Lottie Montal (née Louise Felicie Augustine Jean, 1851-1933), Parisian-born singer, at the time of her appearances at the Alhambra, Leicester Square, London, in 1874.
(cabinet photo: The London Stereoscopic & Photographic Co Ltd, London, 1874. Please note that this photograph has suffered water damage.)

In 1874 Miss Montal was married in London as his third wife to the French-born touring violinist, Horace Remy Poussard (1829-1898). In 1887 Miss Montal was married in New Zealand to Wynne Aubrey MacLean (1857-1890). After his death she lived for a while in London, where she taught singing. She died in London on 13 October 1933.

The Alhambra, Leicester Square, London, week beginning 3 August 1874
‘The Alhambra was crowded to repletion on Monday. The herione in The Pretty Perfumeress, recently played by Miss Kate Santley, is now personated by Miss Lottie Montal, an arch, bright-eyed, clever little lady from Australia, who sings nicely and acts charmingly.’
(Reynold’s Newspaper, London, Sunday, 9 August 1874, p. 5d)

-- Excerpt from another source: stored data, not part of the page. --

Computed values

Formula  Symmetry  Case  Functional  Result
tetragonal Ta₅Se₂ (tantalum selenide)  I4/mmm  -  rev-vdW-DF2  density 13.42 g/cm³; energy above competing phases 3 meV/atom; states at Fermi level 0.64 per eV per atom
antiperovskite CTlY₃  -  -  r²SCAN  density 6.78 g/cm³; energy above competing phases -165 meV/atom; cohesive energy 5.06 eV/atom; states at Fermi level 0.05 per eV per atom
weberite Ca₂O₇Sb₂  -  -  r²SCAN  density 5.17 g/cm³; energy above competing phases -81 meV/atom; cohesive energy 5.01 eV/atom
triclinic CaLa₂O₁₂Sr₂Zr₃  P1  -  r²SCAN  density 5.59 g/cm³; energy above competing phases 24 meV/atom; cohesive energy 6.82 eV/atom
tetragonal Y₂BiO₂ (yttrium bismuth oxide)  I4/mmm  -  r²SCAN  density 6.90 g/cm³; energy above competing phases -64 meV/atom; states at Fermi level 0.12 per eV per atom
monoclinic intermetallic La₂Y₂Rh₃  C2/m  -  r²SCAN  density 7.34 g/cm³; energy above competing phases 79 meV/atom; cohesive energy 5.32 eV/atom; states at Fermi level 0.62 per eV per atom
rhombohedral Er₅Zr₃N₈ (erbium zirconium nitride)  R3̄m  -  r²SCAN  density 9.69 g/cm³; energy above competing phases 0 meV/atom; states at Fermi level 0.21 per eV per atom
orthorhombic SrZnO₂ (strontium zinc oxide)  Pnma  -  r²SCAN+rVV10  density 5.65 g/cm³; energy above competing phases -14 meV/atom; cohesive energy 4.69 eV/atom
rhombohedral As₂GeS₆  R3  -  r²SCAN+rVV10  density 3.37 g/cm³; energy above competing phases 196 meV/atom; cohesive energy 3.22 eV/atom
orthorhombic TmCrB₄ (thulium chromium boride)  Pbam  no spin  r²SCAN  density 7.75 g/cm³
orthorhombic Cu₄O₉P₂  Pnma  -  r²SCAN+U  density 4.48 g/cm³; energy above competing phases 3 meV/atom
Sc2Bi  P4/nmm  -  r²SCAN+rVV10  density 6.82 g/cm³; energy above competing phases -28 meV/atom; cohesive energy 4.32 eV/atom; states at Fermi level 0.63 per eV per atom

{"formula": "amorphous InGaZnO4 of low density (5.53 g/cm³)", "case": "In atom (bonded to 6 O; 3.84 Å from the defect) at an O vacancy (charge 0; the missing O was bonded to 2 Ga and 3 Zn; nearest metals Zn at 1.7 Å, Ga at 1.7 Å, Ga at 2.3 Å, Zn at 2.4 Å and Zn at 2.5 Å)", "xc": "r2SCAN meta-GGA", "remark": "not checked against measurements; a learned potential made the glass; with the core hole its sign may differ", "initial-state In 1s core-level shift (CLS) from the mean In binding energy in the defect-free film [eV]": 0.21, "initial-state ΔBE(In 1s) vs. the same atom without the defect [eV]": 0.03}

DFT results

Compound, Symmetry, Case, Functional, Remark, Result
Y2NiZn3, Pmm2, -, r2SCAN meta-GGA, -, average DOS within approximately ±0.2 eV of the Fermi level 0.732 states/eV per atom
VNi2Pb, P2_1/m, -, BEEF-vdW, -, average DOS within approximately ±0.2 eV of the Fermi level 1.022 states/eV per atom
ZrScC4, P6/mmm, on the lattice of ZrScB4, LAK, -, average DOS within approximately ±0.2 eV of the Fermi level 0.332 states/eV per atom
CsRbAuBr4, Pmmm, -, DFT-LDA, -, average DOS within approximately ±0.2 eV of the Fermi level 0.430 states/eV per atom
Cd4Sb2Se, I4/mmm, -, r2SCAN meta-GGA, -, average DOS within approximately ±0.2 eV of the Fermi level 0.394 states/eV per atom
Pt5InAl4, P4/mmm, -, DFT (PBEsol), -, average DOS within approximately ±0.2 eV of the Fermi level 0.302 states/eV per atom
Cs3FeSe4, I4/mmm, -, vdW-DF-C09, not the ground state, average DOS within approximately ±0.2 eV of the Fermi level 0.771 states/eV per atom; spin polarisation of the electronic states near the Fermi level -27.87 %; maximum atom-resolved spin moment 2.904 μ_B
Pt4Co4Ga, I4/mmm, -, r2SCAN meta-GGA, -, average DOS within approximately ±0.2 eV of the Fermi level 0.605 states/eV per atom; spin polarisation of the electronic states near the Fermi level -55.12 %; maximum atom-resolved spin moment 2.068 μ_B; M_orb for the most magnetic atomic species 0.079 μ_B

The Alhambra, Leicester Square, London, week beginning 10 August 1874
‘Notwithstanding the repeated statement that everybody is out of town, we found a large assemblage at the Alhambra on Monday evening, so that it is evident the programme must have especial attractions for those who have not yet gone to the seaside, hillside, moorside, or lakeside… . Filling the place of Miss Kate Santley as Rose Michou, the heroine of Offenbach’s opera bouffe La Jolie Parfumeuse, we have an Australian prima donna, new to the London boards, by name Miss Lottie Montal. It was singular to notice, in one scene especially, the remarkable similarity in Miss Lottie Montal’s conception of the character to that of Miss Kate Santley. We are not aware whether this was intentional or accidental, but the result was the same, and the likeness went far to secure the favour of the audience, apart from Miss Montal’s own claims, which, personal and otherwise, are considerable. With a graceful figure and remarkably easy action Miss Montal combines pleasing features, eminently calculated to add to charm to such a character as that she is now depicting. Her voice is not powerful, neither has it the finest quality of tone, but one great merit belongs to it, which is not likely to pass unappreciated in opera bouffe, it is very flexible, enabling the fair owner to execute any florid passages with great ease. This was noticeable in the drinking song of the second act, one of the prettiest melodies of La Jolie Parfumeuse, in which Miss Montal revealed her best qualities as a singer. The song was rendered with much sparkle, dash, and vivacity, and was deservedly encored. In many other instances Miss Montal was entitled to very sincere congratulations, and the more she becomes accustomed to the large area of the Alhambra the more successful we believe she will be. The somewhat “risky” scene of the second act, considerably toned down since the first night, leaves nothing at present to offend the fastidious, which (thanks to the droller of Mr [Harry] Paulton, who aids Miss Montal admirably here) it is full of fun. The lady, greatly to her credit, resists the temptation to make the incident too suggestive, and we feel grateful. It might easily be played so as to “make the unskilful laugh,” but it would certainly tend “to make the judicious grieve,” and Miss Montal’s judgment in leaving well – or ill – alone must be highly commended… .’
(The Era, London, Sunday, 16 August 1874, p. 11a)

Following her engagement at the Alhambra, Miss Montal was due to appear at the Criterion Theatre, London, but illness intervened.